I’m trying to load in a number of OSM dumps from the past few months, to compare past maps. However, each dump takes a very long time to load; the most recent one has been running for more than a day for me on reasonably nice workstation hardware (Core i7, 16gb RAM, reasonable RAID array). It seems like it’s doing a ton more disk IO than I would expect it to need to do. Is there any trick to make it faster? Maybe an intermediate index of some sort?
Hm, reading more: First, apparently this is a known problem; I hadn’t seen all the Wiki pages and comments about it.
Second, reading the code: It seems that the problem is all the data correlation that osm2pgsql has to do. If it could be just a few giant COPY statements, rather than that plus a truly massive quantity of prepared select’s, it would be hugely faster.
Some thoughts on that: First, why is osm2pgsql single-pass? I feel like it’d be a great deal faster to scan the file once and fill up the cache with nodes from one region and process them, then repeat for a second region, etc. This would require stitching the regions together in the end, but I’d expect that to be considerably cheaper?
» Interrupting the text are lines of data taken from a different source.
Relaxed crystal structures

Li2BaCaAl2N4 (P21/c), relaxed in r2SCAN:
{"group": "P2_1/c", "cell": {"a": 12.124, "b": 7.101, "c": 5.924, "beta": 89.31}, "sites": [["Ca", "4e", 0.0148, 0.1267, 0.7432], ["Ba", "4e", 0.532, 0.1337, 0.7358], ["Al", "4e", 0.2892, 0.1448, 0.0566], ["Al", "4e", 0.1792, 0.8564, 0.9309], ["Li", "4e", 0.2901, 0.5588, 0.1011], ["Li", "4e", 0.1709, 0.4076, 0.8876], ["N", "4e", 0.1321, 0.0981, 0.0613], ["N", "4e", 0.3353, 0.9067, 0.9234], ["N", "4e", 0.3358, 0.3476, 0.8718], ["N", "4e", 0.1282, 0.6492, 0.1113]]}

BaLa2AlO4N (I4/mcm), relaxed in r2SCAN:
{"group": "I4/mcm", "cell": {"a": 6.973, "c": 11.374}, "sites": [["Ba", "4a", 0, 0, 0.25], ["La", "8h", 0.1857, 0.6857, 0], ["Al", "4b", 0, 0.5, 0.25], ["N", "4c", 0, 0, 0], ["O", "16l", 0.1345, 0.6345, 0.6474]]}

BaMg2GaAlN4 (P2/m), relaxed in r2SCAN:
{"group": "P2/m", "cell": {"a": 8.326, "b": 3.397, "c": 8.341, "beta": 89.67}, "sites": [["Ba", "1a", 0, 0, 0], ["Ba", "1h", 0.5, 0.5, 0.5], ["Al", "2m", 0.207, 0, 0.3557], ["Ga", "2m", 0.6451, 0, 0.2065], ["Mg", "2n", 0.3381, 0.5, 0.124], ["Mg", "2n", 0.8789, 0.5, 0.3441], ["N", "2m", 0.4134, 0, 0.2389], ["N", "2m", 0.7632, 0, 0.4211], ["N", "2n", 0.1208, 0.5, 0.2797], ["N", "2n", 0.7336, 0.5, 0.1147]]}

Li2BaAl2O2N2 (P4/m), relaxed in r2SCAN:
{"group": "P4/m", "cell": {"a": 7.961, "c": 3.307}, "sites": [["Ba", "1a", 0, 0, 0], ["Ba", "1d", 0.5, 0.5, 0.5], ["Al", "4j", 0.2137, 0.351, 0], ["Li", "4k", 0.3587, 0.115, 0.5], ["N", "4j", 0.418, 0.2315, 0], ["O", "4k", 0.1182, 0.2706, 0.5]]}

Li2BaAl2O2N2 (P42/m), relaxed in r2SCAN:
{"group": "P4_2/m", "cell": {"a": 8.098, "c": 3.254}, "sites": [["Ba", "2c", 0, 0.5, 0], ["Al", "4j", 0.1793, 0.8541, 0], ["Li", "4j", 0.375, 0.3222, 0], ["N", "4j", 0.2207, 0.0829, 0], ["O", "4j", 0.3808, 0.7479, 0]]}

LiBaMgAlSiN4 (I-4), relaxed in r2SCAN:
{"group": "I-4", "cell": {"a": 11.517, "c": 6.546}, "sites": [["Ba", "2a", 0, 0, 0], ["Ba", "2b", 0, 0, 0.5], ["Ba", "2c", 0, 0.5, 0.25], ["Ba", "2d", 0, 0.5, 0.75], ["Si", "8g", 0.2161, 0.9362, 0.252], ["Al", "8g", 0.2137, 0.9355, 0.745], ["Mg", "8g", 0.2612, 0.1267, 0.0034], ["Li", "8g", 0.2664, 0.1156, 0.4972], ["N", "8g", 0.1671, 0.0848, 0.2536], ["N", "8g", 0.1642, 0.1, 0.7479], ["N", "8g", 0.2916, 0.9279, 0.01], ["N", "8g", 0.2968, 0.9236, 0.4876]]}

BaMg2GaAlN4 (I-4), relaxed in r2SCAN:
{"group": "I-4", "cell": {"a": 11.741, "c": 6.868}, "sites": [["Ba", "2a", 0, 0, 0], ["Ba", "2b", 0, 0, 0.5], ["Ba", "2c", 0, 0.5, 0.25], ["Ba", "2d", 0, 0.5, 0.75], ["Al", "8g", 0.2273, 0.9138, 0.2458], ["Mg", "8g", 0.2252, 0.9074, 0.7513], ["Ga", "8g", 0.2718, 0.0928, 0.0038], ["Mg", "8g", 0.2724, 0.098, 0.4998], ["N", "8g", 0.1806, 0.0738, 0.2452], ["N", "8g", 0.1828, 0.0973, 0.7612], ["N", "8g", 0.315, 0.9229, 0.011], ["N", "8g", 0.3113, 0.9077, 0.4842]]}

LiBaMgAlGeN4 (I-4), relaxed in r2SCAN:
{"group": "I-4", "cell": {"a": 11.67, "c": 6.791}, "sites": [["Ba", "2a", 0, 0, 0], ["Ba", "2b", 0, 0, 0.5], ["Ba", "2c", 0, 0.5, 0.25], ["Ba", "2d", 0, 0.5, 0.75], ["Al", "8g", 0.229, 0.9107, 0.2471], ["Mg", "8g", 0.2275, 0.9047, 0.7421], ["Ge", "8g", 0.2667, 0.0875, 0.0069], ["Li", "8g", 0.2727, 0.1088, 0.5021], ["N", "8g", 0.1815, 0.0724, 0.2447], ["N", "8g", 0.1842, 0.097, 0.7696], ["N", "8g", 0.3138, 0.9293, 0.0072], ["N", "8g", 0.3152, 0.892, 0.4793]]}

LiBaMgAlSiN4 (I-4), relaxed in r2SCAN:
{"group": "I-4", "cell": {"a": 11.511, "c": 6.701}, "sites": [["Ba", "2a", 0, 0, 0], ["Ba", "2b", 0, 0, 0.5], ["Ba", "2c", 0, 0.5, 0.25], ["Ba", "2d", 0, 0.5, 0.75], ["Al", "8g", 0.2308, 0.9069, 0.2438], ["Mg", "8g", 0.2309, 0.8972, 0.7425], ["Si", "8g", 0.2673, 0.0823, 0.0081], ["Li", "8g", 0.2733, 0.1086, 0.5033], ["N", "8g", 0.1862, 0.0719, 0.2358], ["N", "8g", 0.1896, 0.0977, 0.7822], ["N", "8g", 0.3163, 0.934, 0.0045], ["N", "8g", 0.318, 0.8811, 0.4757]]}

Li2Ba2Mg2Al2GeSiN8 (P-4), relaxed in r2SCAN:
{"group": "P-4", "cell": {"a": 11.587, "c": 6.75}, "sites": [["Ba", "1a", 0, 0, 0], ["Ba", "1b", 0, 0, 0.5], ["Ba", "1c", 0.5, 0.5, 0], ["Ba", "1d", 0.5, 0.5, 0.5], ["Ba", "2g", 0, 0.5, 0.2495], ["Ba", "2g", 0, 0.5, 0.7508], ["Al", "4h", 0.2283, 0.9094, 0.2419], ["Al", "4h", 0.7315, 0.4081, 0.7491], ["Mg", "4h", 0.2273, 0.9029, 0.7457], ["Mg", "4h", 0.7308, 0.3998, 0.2388], ["Si", "4h", 0.2665, 0.0825, 0.0083], ["Ge", "4h", 0.7674, 0.5873, 0.5067], ["Li", "4h", 0.2728, 0.1045, 0.5019], ["Li", "4h", 0.7732, 0.614, 0.0033], ["N", "4h", 0.1842, 0.0724, 0.2325], ["N", "4h", 0.6838, 0.5721, 0.7478], ["N", "4h", 0.1882, 0.0974, 0.7842], ["N", "4h", 0.6855, 0.5969, 0.2678], ["N", "4h", 0.3153, 0.9349, 0.0054], ["N", "4h", 0.8149, 0.4284, 0.5064], ["N", "4h", 0.3122, 0.8919, 0.4784], ["N", "4h", 0.8203, 0.3808, 0.9766]]}

BaMgBeAl2N4 (I4/m), relaxed in r2SCAN:
{"group": "I4/m", "cell": {"a": 11.354, "c": 6.573}, "sites": [["Ba", "2a", 0, 0, 0], ["Ba", "2b", 0, 0, 0.5], ["Ba", "4d", 0, 0.5, 0.25], ["Al", "16i", 0.2235, 0.9261, 0.2476], ["Be", "8h", 0.2645, 0.0964, 0], ["Mg", "8h", 0.7536, 0.6517, 0], ["N", "16i", 0.1795, 0.0901, 0.2339], ["N", "8h", 0.3094, 0.9296, 0], ["N", "8h", 0.7982, 0.384, 0]]}

Li2Ba2Mg2Al2GeSiN8 (P-4), relaxed in HSEsol:
{"group": "P-4", "cell": {"a": 11.482, "c": 6.698}, "sites": [["Ba", "1a", 0, 0, 0], ["Ba", "1b", 0, 0, 0.5], ["Ba", "1c", 0.5, 0.5, 0], ["Ba", "1d", 0.5, 0.5, 0.5], ["Ba", "2g", 0, 0.5, 0.2493], ["Ba", "2g", 0, 0.5, 0.7505], ["Al", "4h", 0.2284, 0.9085, 0.2422], ["Al", "4h", 0.7315, 0.4076, 0.7492], ["Mg", "4h", 0.2277, 0.9017, 0.746], ["Mg", "4h", 0.7311, 0.3991, 0.239], ["Si", "4h", 0.2671, 0.0818, 0.008], ["Ge", "4h", 0.7677, 0.5866, 0.5064], ["Li", "4h", 0.274, 0.101, 0.5016], ["Li", "4h", 0.7741, 0.61, 0.0027], ["N", "4h", 0.1842, 0.0719, 0.2322], ["N", "4h", 0.6835, 0.5719, 0.7466], ["N", "4h", 0.1886, 0.0965, 0.7834], ["N", "4h", 0.6857, 0.5962, 0.2677], ["N", "4h", 0.3164, 0.934, 0.0056], ["N", "4h", 0.8157, 0.4281, 0.5063], ["N", "4h", 0.3133, 0.8927, 0.4789], ["N", "4h", 0.8213, 0.3825, 0.9771]]}

Li2Ba2Mg2Al2GeSiN8 (C2), relaxed in r2SCAN:
{"group": "I2", "cell": {"a": 11.64, "b": 6.751, "c": 11.536, "beta": 90.2}, "sites": [["Ba", "2a", 0, 0, 0], ["Ba", "2a", 0, 0.4948, 0], ["Ba", "2b", 0, 0.2495, 0.5], ["Ba", "2b", 0, 0.7466, 0.5], ["Si", "4c", 0.2667, 0.0083, 0.0835], ["Ge", "4c", 0.086, 0.9936, 0.7325], ["Al", "4c", 0.2294, 0.2452, 0.9114], ["Al", "4c", 0.9058, 0.7545, 0.7692], ["Mg", "4c", 0.2266, 0.7429, 0.9054], ["Mg", "4c", 0.894, 0.2577, 0.7673], ["Li", "4c", 0.2743, 0.5013, 0.1034], ["Li", "4c", 0.1118, 0.4964, 0.7275], ["N", "4c", 0.1857, 0.233, 0.0742], ["N", "4c", 0.0699, 0.7531, 0.8177], ["N", "4c", 0.1899, 0.7832, 0.0984], ["N", "4c", 0.0972, 0.2312, 0.8154], ["N", "4c", 0.3135, 0.0054, 0.9343], ["N", "4c", 0.9289, 0.9939, 0.6829], ["N", "4c", 0.3145, 0.4792, 0.8928], ["N", "4c", 0.8808, 0.5243, 0.6811]]}

Li2Ba2Mg2Al2GeSiN8 (P1), relaxed in r2SCAN:
{"group": "P1", "cell": {"a": 5.903, "b": 7.695, "c": 10.309, "alpha": 82.86, "beta": 77.12, "gamma": 79.94}, "sites": [["Ba", "1a", 0, 0.125, 0.125], ["Ba", "1a", -0.0185, 0.3652, 0.3653], ["Ba", "1a", -0.004, 0.6318, 0.6189], ["Ba", "1a", 0.0619, 0.9002, 0.8649], ["Si", "1a", 0.5981, 0.725, 0.8606], ["Si", "1a", 0.8428, 0.794, 0.3463], ["Ge", "1a", 0.4497, 0.307, 0.1272], ["Ge", "1a", 0.1723, 0.2193, 0.637], ["Al", "1a", 0.5622, 0.9559, 0.1138], ["Al", "1a", 0.4332, 0.5478, 0.3709], ["Al", "1a", 0.8427, 0.0413, 0.5956], ["Al", "1a", 0.1896, 0.4701, 0.8926], ["Li", "1a", 0.5336, 0.1711, 0.3824], ["Li", "1a", 0.4919, 0.8371, 0.5999], ["Li", "1a", 0.805, 0.3441, 0.8534], ["Li", "1a", 0.2344, 0.6785, 0.1389], ["Mg", "1a", 0.5366, 0.4454, 0.6365], ["Mg", "1a", 0.512, 0.0973, 0.8518], ["Mg", "1a", 0.8092, 0.5865, 0.0977], ["Mg", "1a", 0.225, 0.9297, 0.3925], ["N", "1a", 0.6482, 0.1693, 0.997], ["N", "1a", 0.5997, 0.4223, 0.2236], ["N", "1a", 0.6381, 0.6584, 0.4445], ["N", "1a", 0.679, 0.8988, 0.7329], ["N", "1a", 0.4451, 0.8413, -0.0018], ["N", "1a", 0.4207, 0.6085, 0.7955], ["N", "1a", 0.3481, 0.3657, 0.5116], ["N", "1a", 0.3676, 0.1005, 0.2432], ["N", "1a", 0.1477, 0.6922, 0.3455], ["N", "1a", 0.1807, 0.9894, 0.5909], ["N", "1a", 0.2212, 0.2598, 0.8042], ["N", "1a", 0.1807, 0.441, 0.0767], ["N", "1a", 0.838, 0.2741, 0.6457], ["N", "1a", 0.8305, -0.0075, 0.4214], ["N", "1a", 0.815, 0.8178, 0.1788], ["N", "1a", 0.8636, 0.5918, 0.892]]}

Second, if osm2pgsql has to do all of this correlation to convert between formats, maybe this isn’t the best format for this data? Does anyone publish equivalent PostgreSQL dumps of this data?; that seems like the simple solution to me. Also, has anyone considered denormalizing the OSM format a bit, just enough that it can actually be read sequentially without needing to refer to past parts of the file?